§ **SOURCE DOCUMENT**:
+ + + + +
Splits a text file into multiple smaller text files on line boundaries, each having up to a configured number of lines.
In the list below, the names of required properties appear in bold. Any other properties (not in bold) are considered optional. The table also indicates any default values.
|Name||Default Value||Allowable Values||Description|
|Line Split Count||The number of lines that will be added to each split file (excluding the header, if the Header Line Count property is greater than 0).|
|Header Line Count||0||The number of lines that should be considered part of the header; the header lines will be duplicated to all split files|
|Remove Trailing Newlines||true||
|Whether to remove newlines at the end of each split file. This should be false if you intend to merge the split files later. If this is set to 'true' and a FlowFile is generated that contains only 'empty lines' (i.e., consists only of and characters), the FlowFile will not be emitted. Note, however, that if the Header Line Count is greater than 0, the resultant FlowFile will never be empty as it will consist of the header lines, so a FlowFile may be emitted that contians only the header lines.|
|original||The original input file will be routed to this destination when it has been successfully split into 1 or more files|
|failure||If a file cannot be split for some reason, the original file will be routed to this destination and nothing will be routed elsewhere|
|splits||The split files will be routed to this destination when an input file is successfully split into 1 or more split files|
|text.line.count||The number of lines of text from the original FlowFile that were copied to this FlowFile|
|fragment.identifier||All split FlowFiles produced from the same parent FlowFile will have the same randomly generated UUID added for this attribute|
|fragment.index||A one-up number that indicates the ordering of the split FlowFiles that were created from a single parent FlowFile|
|fragment.count||The number of split FlowFiles generated from the parent FlowFile|
|segment.original.filename||The filename of the parent FlowFile|
How to configure?
Step 1: Drag and drop the SplitText processor to canvas.
Step 2: Double click the processor to configure, the configuration dialog will be opened as follows,
Step 3: Check the usage of each property and update those values.
Properties and usage
Line Split Count: Enters the number of lines to be added in each split excluding header. If maximum fragment size is available line count will not be considered.
Maximum Fragment Size: Enters the max size of each split file including header.
Header Line Count: Enters the number of the lines that should be considered as header which will be included in each split.
Header Line Marker Characters: User-defined character(s) can be used to identify the header line(s) of the file. The existing property “Header Line Count” must be zero for this new property and behavior should be used.
Remove Trailing Newlines: Specifies whether you want to remove newlines at the end of the split file or not.
For example, if you want to split any file line by line and add the first line as header,configure like below,
Line split count: 1
Header line count: 1
+ + + + +
§ **REQUIRED ACTION A**: List the names of all the properties that the text on the SplitText processor explains under "Properties and usage".
§ **REQUIRED ACTION B**:
Use the text on the SplitText processor to answer these questions.
(i) What is the default value of Header Line Count?
(ii) Which attribute holds the filename of the parent FlowFile?
(iii) What should be done with the processor in Step 1?

§ **PROVIDED MATERIAL**:
+ + + + +
{"compound": "cobalt aluminide", "space_group": "R-3m", "system": "-1% equibiaxial strain in (0001)", "method": "MEAM (force field)", "average volume per atom [Å³ per atom]": 13.2}
{"compound": "ZrCrN2", "space_group": "P4/mmm", "method": "PBE", "average volume per atom [Å³ per atom]": 10.9}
TlAlMo2O8 [P-3] was studied in r²SCAN, where its net magnetic moment μ equals 0.00 μB per atom.

OsTeS [P213] was studied in r²SCAN, where its ρ equals 10.46 g/cm³, its energy above the convex hull of competing phases equals 90 meV per atom and its E_coh per atom equals 4.68 eV/atom.

Ba3N4 [Immm] was studied in r2SCAN+rVV10, from the optical spectrum, where its Drude plasma energy ħω_p equals 2.52 eV.

Within rev-vdW-DF2, BeICl [I212121] is found to have a net magnetic moment μ of 0.00 μB per atom.

Cs3Ga8Sn [I-4m2] was studied in r²SCAN, where its volume equals 27.8 Å^3/atom.

Within PBEsol, for one domain at 0 K, Na2BaSiO4 [I-42m] is found to have an absolute c-axis piezoelectric strain coefficient d_33 of 0.0 pC/N.

Li5BiSe4 [Immm] was studied in r2SCAN+rVV10, where its volume equals 21.5 Å^3/atom.

Within r2SCAN+D4, HfGeTe [P4/nmm] is found to have a net magnetic moment μ of 0.00 μB per atom.

S3O8 [P1] was studied in r2SCAN+rVV10, where its volume equals 13.7 Å^3/atom.

Within r²SCAN, TcIr2 [I4/mmm] is found to have a ρ of 18.86 g/cm³, an E_coh per atom of 7.02 eV/atom and a Fermi-level density of states of 0.841 per eV per atom.

AuTl2 [I4/mcm] was studied in r²SCAN, where its r2SCAN plasma frequency equals 5.25 eV, its ρ(300 K) for 8 nm × 8 nm wire from r2SCAN equals 59.6 μΩ·cm, its ρ_ph(77 K) from Ziman's formula with r2SCAN equals 11.38 μΩ·cm, its temperature coefficient of resistivity (TCR) due to electron-phonon scattering at 300 K, calculated with r2SCAN equals 0.34 % per K, its Drude mean free time of electrons at 300 K from the r2SCAN functional equals 3.9 fs and its ratio of the resistivity along the least conductive direction to that along the most conductive equals 1.40.

ZrNBr [P4/nmm] was studied in r2SCAN+rVV10, where its ΔH_f equals -1.80 eV/atom.

Li2HPO4 [Pmn21] (compare: mixture) was studied in LDA against the same mixture, where its LDA energy relative to the mixture of competing phases equals 42 meV per atom.

HfBBr [R3m] was studied in r2SCAN+rVV10, where its ΔH_f equals -1.18 eV/atom.

Within r²SCAN, Hg3GeSeS4 [P1] is found to have a hole effective mass in the heaviest direction of 1.74 m_0, a density of states effective mass of holes m_dh of 1.49 m_0, an energy separation between the highest and second-highest valence bands at the VBM k-point of 0.06 eV and a closest approach in energy of the top valence band to the next lower band around the VBM of 0.01 eV.

SrCuBi [P63/mmc] was studied in HSE, where its net magnetic moment μ equals 0.00 μB per atom.

MgP [Fm-3m] was studied in r²SCAN, where its ΔH_f equals -0.29 eV/atom.

Within r²SCAN, CsRb(BF4)2 [R-3m] is found to have a volume of 16.7 Å^3/atom.

Within r2SCAN+rVV10, Ti2VAu [P42/mmc] is found to have a solar absorptance of a flat surface of 38 %, a LSPR quality factor −ε′/ε″ (λ = 633 nm) of 0.33, a spectral reflectance at 633 nm of 65 %, a visible light transmission (VLT) at 10 nm film thickness of 21 %, a reflectivity difference ΔR between polarisations at λ = 633 nm of 8 points and a mean interband contribution to Im ε between 800 and 2500 nm of 50.3.

NaMoO3(OH)·H2O [P21] was studied in r2SCAN+rVV10, where its ρ equals 3.31 g/cm³, its energy above the convex hull of competing phases equals 52 meV per atom and its E_coh per atom equals 4.49 eV/atom.

NaSn2SbS4 [Cm] was studied in r2SCAN+rVV10, where its volume equals 24.8 Å^3/atom.

Within r2SCAN+rVV10, Na3PO2S2 [Fmm2] is found to have a ρ of 2.30 g/cm³, an energy above the convex hull of competing phases of 50 meV per atom and an E_coh per atom of 4.05 eV/atom.

Within r²SCAN, CaY2H4O2 [C2/m] is found to have a ΔH_f of -1.85 eV/atom.

Y2AsTeS2 [P-4m2] was studied in r2SCAN+rVV10, where its ΔH_f equals -1.76 eV/atom.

Simulation summary

When a (110)-oriented surface of GaZnSc2 (space group Fm-3m) (7.0 Å film) is calculated with GGA-PBEsol, the calculated electronic band gap is 0.00 eV. We ran GGA-PBEsol on substitutional Cr on the Mn site in Fe3Mn (space group P4/mmm) (25% Cr) (remark: doubtful) and found that its length of lattice vector a is 2.775 angstrom, its unit-cell edge length c is 5.621 angstrom, its mean distance between the dopant and its 8 nearest neighbours is 2.414 angstrom and its lattice volume change on a per-atom basis is 0.622 %. We ran r²SCAN on substitutional Fe on the Mo site (site 2 of 4) in Mo7V (space group P4/mmm) (1 in 28) and found that its substitution energy is 0.81 eV. When a (100)-oriented surface of Ag2BaBSe4 (space group I-42m) (13.6 Å film) is calculated with HISS, the vacuum work function is 5.70 eV. We ran r2SCAN+rVV10 on a (10-10)-oriented surface of LaNa3Cl6 (space group R-3) (8.1 Å film) and found that its electron affinity is 3.03 eV. We ran HSE12s on the (100) surface of RhPt2B (space group Pmmn) (8.3 Å film) (remark: doubtful: it includes the strain energy of another functional's geometry) and found that its surface formation energy is 2.01 J/m^2. We ran MS-PBEl on ordered YTe0.5S0.5 (space group R3m) (remark: doubtful: it includes the strain energy of another functional's geometry) and found that its heat of formation is -1.74 eV atom⁻¹. We ran GGA-PBEsol on Au2C3S3 (space group P-1) and found that its volume is 17.4 Å³/atom.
+ + + + +
§ **ANSWER SPACE A**:
- Line Split Count
- Maximum Fragment Size
- Header Line Count
- Header Line Marker Characters
- Remove Trailing Newlines

§ **ANSWER SPACE B**:
(i) The default value of Header Line Count is 0.
(ii) The attribute segment.original.filename holds it.
(iii) It should be dragged and dropped to the canvas.